I woke up this morning and the first thing I did was…  No, I lie. I woke up this morning and the first thing I did was sense the fragrant breath of Carol the Fat Cat sitting on my pillow with her nose about six inches from mine.  “Whoa,” I mumbled. “Social distancing.”
 
Her response was to lightly rake her delicate paws across my cheek. With claws extended to about one-eighth of maximum. Just to send a message.  I squinted thru my myopia at the alarm clock on the nightstand, and realized it was somewhere south of 7 am. I sat up. What day is it? “There wasn’t any matinee yesterday,” I said out loud, “and I didn’t do a nighttime show.

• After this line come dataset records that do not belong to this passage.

N 4.378 0.003 11.601
N 10.907 1.017 11.553
Si 5.078 1.578 11.634
Si -1.173 2.401 11.643
Si 9.248 3.612 11.631
N -2.189 3.798 11.612
N 8.58 5.215 11.628
Si -1.488 5.381 11.63
Si 5.42 6.217 11.629
Si 2.675 7.406 11.627
N 4.379 7.599 11.574
Si 5.087 9.167 11.628
Si -1.182 10.005 11.63
Si -3.918 11.202 11.638
Si 7.959 1.401 12.759
Si 1.334 2.364 12.789
Si 3.884 3.784 12.777
Si 1.388 5.266 12.782
Si -2.732 7.576 12.752
Si -5.196 9.038 12.764
Si 1.319 9.918 12.794
Si 3.874 11.342 12.786
N 4.672 2.414 13.042
N 8.782 2.745 13.006
N 6.314 6.149 13.014
N -1.878 6.244 13.019
N 2.181 6.632 13.043
N -0.26 9.97 13.043
N 4.652 9.97 13.047
N -4.424 10.419 13.036
N -0.245 2.379 13.051
Si 7.93 6.006 13.06
N -4.384 7.594 13.213
N 2.204 3.801 13.258
N 2.194 11.35 13.262
H 7.02 3.735 14.513
H -2.773 5.196 14.647
H 9.478 3.687 14.781
N 8.268 5.423 14.845
H 6.205 7.701 14.764
C 9.559 4.704 15.154
C 7.136 4.518 15.257
H 6.212 5.09 15.312
H 7.23 9.074 15.281
H -2.46 7.172 15.583
C 6.839 8.09 15.568
H -3.286 8.736 15.611
Si 8.231 6.926 16.005
C -3.249 7.746 16.071
H 7.378 4.076 16.222
H 9.712 4.699 16.235
H 6.195 8.261 16.435
H -2.948 7.876 17.114
C 7.864 6.215 17.697
H 6.851 5.821 17.782
H 8.564 5.448 18.029
H 7.946 7.05 18.399

A slab (C5H33N61Si46), relaxed in r2SCAN+rVV10 with the first 60 atoms held:
145
Lattice="13.1581 0 0 -6.5791 11.3953 0 0 0 25" pbc="T T F"
H 10.907 0.976 6
H 6.859 1.361 6
H 1.971 1.461 6
H 4.328 4.775 6
H 0.28 5.159 6
H 8.55 5.26 6
H -2.251 8.573 6
H 6.859 8.958 6
H 1.971 9.058 6
H 4.546 1.866 6.36
H -0.657 2.727 6.36
H 9.269 3.005 6.359
H -2.033 5.664 6.36
H 5.922 6.525 6.36
H 2.689 6.803 6.359
H 4.546 9.463 6.36
H -0.657 10.323 6.36
H -3.89 10.602 6.359
N 8.772 0 7.197
Si 10.487 0.212 7.197
Si 7.731 1.379 7.197
Si 1.52 2.207 7.197
N -0.203 2.392 7.197
N 4.609 2.426 7.197
N 8.752 2.779 7.197
N 2.193 3.798 7.197
Si 3.908 4.011 7.197
Si 1.152 5.177 7.197
Si 8.099 6.006 7.197
N -1.97 6.225 7.197
N 6.376 6.191 7.197
N 2.173 6.577 7.197
N -4.386 7.597 7.197
Si -2.672 7.809 7.197
Si 7.731 8.975 7.197
Si 1.52 9.804 7.197
N -0.203 9.989 7.197
N 4.609 10.023 7.197
N -4.406 10.375 7.197
N 4.386 0 8.649
N 10.985 1.02 8.649
N 1.97 1.372 8.649
N 6.783 1.406 8.649
Si 5.059 1.591 8.649
Si -1.152 2.42 8.649
Si 9.251 3.586 8.649
N -2.193 3.799 8.649
N 4.406 4.818 8.649
N 0.203 5.205 8.649
N 8.549 5.171 8.649
Si -1.52 5.389 8.649
Si 5.427 6.218 8.649
Si 2.672 7.384 8.649
N 4.386 7.597 8.649
N -2.173 8.617 8.649
N 1.97 8.969 8.649
N 6.782 9.003 8.649
Si 5.059 9.188 8.649
Si -1.152 10.017 8.649
Si -3.908 11.183 8.649
N 8.783 0.006 10.114
Si 10.51 0.188 10.102
Si 7.754 1.404 10.052
Si 1.499 2.206 10.065
N -0.225 2.359 10.108
N 4.641 2.426 10.101
N 8.761 2.809 10.111
N 2.196 3.8 10.109
Si 3.921 3.987 10.066
Si 1.172 5.196 10.06
Si 8.068 6.008 10.069
N -1.931 6.217 10.109
N 6.34 6.155 10.117
N 2.167 6.611 10.11
N 8.75 7.597 10.115
Si -2.679 7.787 10.063
Si 7.723 9.017 10.134
Si 1.494 9.809 10.072
N -0.223 9.965 10.106
N -4.426 10.418 10.107
N 4.639 10.003 10.151
N 2.052 1.446 11.521
N 6.787 1.369 11.494
N 4.317 4.829 11.544
N 0.252 5.112 11.529
N 8.603 5.218 11.531
N -2.255 8.629 11.511
N 2.015 9.022 11.542
N 4.39 0.005 11.553
N 10.968 1.005 11.593
Si 5.06 1.575 11.608
Si -1.144 2.423 11.625
Si 9.268 3.611 11.624
N -2.176 3.802 11.598
Si -1.481 5.39 11.63
Si 5.425 6.187 11.646
Si 2.66 7.399 11.619
N 6.804 8.977 11.621
Si 5.092 9.143 11.641
Si -1.189 10.003 11.618
Si -3.902 11.18 11.635
N 4.381 7.582 11.65
Si 7.905 1.471 12.729
Si 1.38 2.341 12.774
Si 3.894 3.763 12.786
Si 1.382 5.242 12.776
Si 7.947 6.187 12.766
Si -2.687 7.563 12.753
Si 1.281 9.915 12.79
Si 10.414 0.202 12.978
N -0.202 2.422 13.024
N 4.664 2.384 13.038
N 8.815 2.765 13.024
N 6.362 6.119 13.035
N -1.845 6.222 13.036
N 2.172 6.615 13.04
N -0.299 9.925 13.034
N -4.409 10.469 13.026
N 8.681 0.002 13.113
Si 7.833 9.115 13.087
N 4.539 10.011 13.102
N -4.325 7.577 13.179
N 2.219 3.794 13.264
H 1.907 8.497 14.025
H 12.794 0.342 14.642
H 6.227 8.122 14.693
C 6.985 8.902 14.704
N 10.669 0.352 14.823
Si 3.998 9.833 14.751
C 2.25 9.129 14.884
H 6.604 9.85 15.054
H -1.06 1.852 15.202
H 1.478 9.81 15.246
C 12.028 0.771 15.284
H 9.701 2.127 15.433
H 7.765 8.594 15.406
H 8.678 0.684 15.488
H 2.274 8.301 15.601
C 9.677 1.065 15.67
H 12.167 0.454 16.318
H 4.687 8.169 16.416
C 4.631 9.259 16.408
H 9.943 0.906 16.717
H 5.574 9.649 16.77
H 3.828 9.542 17.101

A slab (C5H33N61Si46), relaxed in r2SCAN+rVV10 with the first 60 atoms held:
145
Lattice="13.1581 0 0 -6.5791 11.3953 0 0 0 25" pbc="T T F"
H 10.907 0.976 6
H 6.859 1.361 6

So it must be….”
 
Carol glared back at me, her green eyes narrowing with frustration.  “None of that,” she snapped, in her distinctive crackly voice. (I translate for you. In her native tongue it was something like “Brrrraaaaaaap.”) “You well know what day it is. It’s the day when you give me Ocean Whitefish With Gravy. And you’re four and a half minutes late.”
 
“Make it ten,” I groaned,” falling back on the pillow. The claws extended to one-half and Carol brandished them menacingly. I sat back up, and threw the blanket aside. “Okay, whatever,” I conceded. “If that’s how it is.”
 
“That’s how it is,” replied Carol, dropping off the foot of the bed with a solid thump. She extended her tail to full mast and led me into the bathroom. I noticed I had about a third of a roll of paper left on the spool.
 
I looked at Carol accusingly. “Don’t even think of it,” I warned, knowing her proclivity for late-night de-spooling. “Stuff’s worth its weight in – well, you just can’t get it, you know?” Carol looked back at me inscrutably. I’d given her another hint as to possible extortion methods, and I felt like kicking myself. But I knew I couldn’t get my leg up high enough this early in the morning, so I dropped the idea and went about my morning ablutions. Carol never thinks much of such hew-mon habits as face washing and teeth-brushing, and she leaves the room in disgust when the shower comes on. “Don’t knock it till ya try it,” I try to explain to her, but she will have none of my suggestions.
 
So I go downstairs, unfurl a can of Friskies into her bowl, and shuffle into my home office to see if I’ve been dreaming for the past week. Not a chance. I look at as much of the news as I can stand and then at the calendar on the wall. What day is this? Wednesday? Thursday? Does it matter?  After brewing and downing a cup of Red Rose in a single gulp – plain, no sugar or cream, steeped for at least fifteen minutes – matters begin to come somewhat into focus. I don’t really *know* what day it is, but I’ll call it Wednesday just for the sake of argument. I’m going to do some maintenance on the projector today. The filters need to be cleaned and the inside needs to be dusted. This is dicey work – any time you have the projector casing opened you risk problems with the xenon bulb, a murderous-looking device prone to exploding with great and violent force if it doesn’t get its way.  I down a second cup of tea just to be prepared.
 
Carol leaps up on my desk and thrusts first her back end and then her front end directly into my face.  I know the body language, and she emphasizes her point vocally. “MORE,” she squawks.
 
“NO more.” I retort. “Cat food’s getting in short supply, you know. You’re going on short rations till this blows over. You could stand to lose some weight anyway, Miss Fat Carol The Barrel.”

She gets her back up at this, and I know what’s coming. “YOU SHOULD TALK,” she sneers. “YOU DON’T LOOK LIKE YOU’VE MISSED TOO MANY DRIVE-THRUS.” We have this conversation every day.
 
As I pull on my coat and head out the door, I look back at her. She’s sitting on the kitchen floor, her back towards me, showing her utter disgust at the shoddy service I provide.
 
My world, the low hew-mon world, may be in a state of utter disruption right now, but for Miss Carol the Cat, it’s still business as usual. She always knows what day it is. In her calendar, it’s always Caturday.